The naive design is "store the whole schema and diff it every time." We don't, for three reasons:

  1. Cheap to compute, cheap to store. A 32-byte hash per connector beats keeping every prior schema around.
  2. No PII or vendor data leaks into the audit trail. The fingerprint reveals nothing about the events themselves — it's a one-way hash of the field-name set.
  3. Equality check is O(1). The hot path on every poll is a single string compare.

When drift is detected, we then also persist the human-readable diff (added/removed/previous_fingerprint) so an operator can read what changed without recomputing it.

Health surface

GET /api/v1/connectors/health returns a tenant-scoped health summary:

{
"total": 12,
"healthy": 10,
"degraded": 1,
"error": 0,
"drift_in_last_24h": 1,
"events_dropped_total": 247,
"instances": [
{
"id": "...",
"connector_id": "github",
"name": "github-prod",
"health_status": "healthy",
"schema_fingerprint": "a3f9...",
"last_schema_drift_at": null,
"last_drift_details": null,
"events_dropped": 0,
"last_run_at": "2026-05-07T22:31:04Z"
}
]
}

The per-instance fields:

FieldMeaning
schema_fingerprintCurrent normalized-schema hash.
last_schema_drift_atTimestamp of the most recent drift event (null if never).
last_drift_details{ "added": [...], "removed": [...], "previous_fingerprint": "..." }.
events_droppedCumulative count of events the pre-ingest filter dropped (see Security data pipeline).
health_statushealthy, degraded, or error — derived from recent run history.

Operational notes

  • Drift is not a failure. A drift event is informational: it says "the shape of your incoming events changed". The connector keeps polling. You decide whether to investigate, update the normalizer, or accept the change.
  • First run sets the baseline.

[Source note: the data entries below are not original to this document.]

Computed values

ωB97M-V/SMD//B3LYP-D4 with no outer waters run on [SiO(H2SiO4)(OH)2]²⁻ in aqueous solution, tetrahedral, singlet, ligand bound by 1 O, protonated at O ×2; ligand, in any protonation state: silicate finished: Wiberg bond order from Si to the ligand's O = 0.65, Wiberg bond order from Si to oxo = 1.10, lowest Wiberg bond order from Si to hydroxide = 0.65, highest Wiberg bond order from Si to hydroxide = 0.69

DFT results

According to r²SCAN, MgCdSi2As2P2 (C2) (1 + 1 superlattice) has a heat of formation of -0.36 eV atom⁻¹.
According to PET-OMat-S (machine-learned potential), CsCl-type CsBr (Pm-3m) has a heat of formation of -1.88 eV atom⁻¹. Experimentally, it has a formation enthalpy of -405.8 kJ/mol, or -2.103 eV/atom (298.15 K, evaluated thermochemical data).
According to PBE+D3(BJ), CuAgIn2S4 (P-4m2) (2 + 2 superlattice) (remark: doubtful: it includes the strain energy of another functional's geometry) has a heat of formation of -0.50 eV atom⁻¹.
According to r²SCAN, LaSiGe (I-4m2, tetragonal) (1 + 1 superlattice) has a heat of formation of -0.71 eV atom⁻¹.
According to SevenNet-l3i5 (machine-learned potential), Zr2SiGeO8 (I-4, tetragonal) has a heat of formation of -2.75 eV atom⁻¹.
According to r²SCAN, Ni2SnBi (P-3m1) (4 + 4 superlattice) has a heat of formation of -0.09 eV atom⁻¹.
According to DFT-LDA, AgInTe2 (I-42d, tetragonal) has a heat of formation of -0.21 eV atom⁻¹. When it is measured, the formation enthalpy is -115 kJ/mol (at 298 K, by electromotive force measurements).
At the LAK level, Cs2SnGeBr6 (P4/mmm) (1 + 1 superlattice) (remark: doubtful: it includes the strain energy of another functional's geometry) shows a heat of formation of -1.41 eV atom⁻¹.
At the r²SCAN+rVV10 level, YTaGe2 (Pmc2_1, orthorhombic) (remark: doubtful: it includes the strain energy of another functional's geometry) shows a heat of formation of -0.46 eV atom⁻¹.
According to GGA-PBE, K2SeBr6 (Fm-3m, cubic) has a heat of formation of -0.99 eV atom⁻¹.
According to rSCAN, AlInGa2Sb4 (P3m1) (1 + 1 superlattice) (remark: doubtful: it includes the strain energy of another functional's geometry) has a heat of formation of -0.23 eV atom⁻¹.
At the PET-OMat-S (machine-learned potential) level, CrFeCN (P3m1, trigonal) (2 + 2 superlattice) shows a heat of formation of 0.05 eV atom⁻¹.
At the GGA-PBE level, CrNiAs (Pmm2, orthorhombic) (remark: doubtful: it includes the strain energy of another functional's geometry) shows a heat of formation of -0.02 eV atom⁻¹.
According to SevenNet-0 (machine-learned potential), AgAuTl2O4 (P-6m2, hexagonal) has a heat of formation of -0.50 eV atom⁻¹.
According to GGA-PBE, ScVSi2 (Pmn2_1, orthorhombic) has a heat of formation of -0.60 eV atom⁻¹.
At the r²SCAN level, TiNbTa2Si8 (C222, orthorhombic) (2 + 2 superlattice) shows a heat of formation of -0.48 eV atom⁻¹.
At the SevenNet-l3i5 (machine-learned potential) level, VTaC2 (R-3m, rhombohedral) shows a heat of formation of -0.53 eV atom⁻¹.
According to PBE+D3(BJ), a sheet of BiSbSeTe2 has a heat of formation of -0.16 eV atom⁻¹.
According to PET-OMat-S (machine-learned potential), HfTaNbC3 (P3m1) has a heat of formation of -0.76 eV atom⁻¹.
According to GGA-PBEsol, Cd2Zn2Se2TeS (P3m1, trigonal) (2 + 2 superlattice) has a heat of formation of -0.54 eV atom⁻¹.
According to GGA-PBE, TaNbO4F2 (Pmmm, orthorhombic) (3 + 3 superlattice) has a heat of formation of -2.86 eV atom⁻¹.
According to GGA-PBE, Pb2Sn2S2TeSe (Pm, monoclinic) (1 + 1 superlattice) has a heat of formation of -0.43 eV atom⁻¹.
According to MACE-MPA-0 (machine-learned potential), TiTaRu2 (P4/mmm, tetragonal) has a heat of formation of -0.56 eV atom⁻¹.
At the GGA-PBE level, Pb2Si2CGe3 (Pmm2) shows a heat of formation of 0.38 eV atom⁻¹.
According to DFT-LDA, Al2AsP (R3m, rhombohedral) has a heat of formation of -0.53 eV atom⁻¹.
According to GGA-PBE, NaLaSn2O6 (P4/mmm, tetragonal) (remark: doubtful: it includes the strain energy of another functional's geometry) has a heat of formation of -2.06 eV atom⁻¹.
According to r²SCAN, HfTiZr2N4 (P-6m2) (3 + 3 superlattice) (remark: doubtful: it includes the strain energy of another functional's geometry) has a heat of formation of -1.89 eV atom⁻¹.
According to MACE-MPA-0 (machine-learned potential), NaAgO (P4/nmm, tetragonal) (1 + 1 superlattice) has a heat of formation of -0.69 eV atom⁻¹.
According to MACE-MPA-0 (machine-learned potential), AuAgSn2 (Pmma, orthorhombic) has a heat of formation of -0.08 eV atom⁻¹.
According to GGA-PBE, Cu2AlInO4 (P3m1, trigonal) (2 + 2 superlattice) has a heat of formation of -1.21 eV atom⁻¹.
At the GGA-PBE level, ZrSnS3Te (P1, triclinic) (3 + 3 superlattice) shows a heat of formation of -0.67 eV atom⁻¹.
According to GGA-PBEsol, Zn2SeS (Pmn2_1, orthorhombic) has a heat of formation of -0.74 eV atom⁻¹.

Within HSE06@PBE, KLaZr2O6 (Pmm2) is found to have a calculated E_gap of 5.33 eV.
Within r2SCAN+D3(BJ), Sn2GeSiO8 (P2/m) (-2% biaxial strain parallel to (001)) is found to have a calculated E_gap of 2.72 eV.
Within B3LYP, BiAgCl4 (C2/m) is found to have a calculated E_gap of 2.85 eV.
Within DFT (PBE), W6PdZn (P4/mmm) (-2.4% uniaxial strain along [110], other dimensions held) is found to have a calculated E_gap of 0.00 eV.
B2 MnNi (pressure: 10 GPa) was studied in MS2, where its calculated E_gap equals 0.00 eV. As measured, MnNi (L1_0, P4/mmm) at ambient pressure has a band gap of 0 eV (a metal, no gap).
HfNbVTiO8 (Pmmm) was studied in HSE06 hybrid DFT, where its calculated E_gap equals 0.00 eV.
Within PW91, ThCr2Si2-type Rh2BaAs2 ([100] axis strained by +2%, remaining dimensions unchanged) is found to have a calculated E_gap of 0.00 eV.
Within B3LYP, indium monochloride (I4/mmm) is found to have a calculated E_gap of 2.74 eV.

A connector with no prior fingerprint adopts the first observed one without raising drift; only subsequent polls trigger drift events.
  • Empty batches don't reset the fingerprint. A poll that returns zero events leaves the prior fingerprint intact, so transient vendor outages don't show up as drift.

Where it lives in the code

  • Fingerprinting helpers: services/connectors/app/pipeline/fingerprint.py
  • Filter rules (used to compute events_dropped): services/connectors/app/pipeline/filter_rules.py
  • Drift integration in the polling loop: services/connectors/app/scheduler.py
  • API surface: services/api/app/api/v1/endpoints/connectors.py (/health)
  • Schema migration: services/api/migrations/026_connector_schema_drift.sql

If you're adding a new connector, you don't need to do anything — the scheduler computes the fingerprint from the normalized batch your normalize() returns. Drift detection is implicit.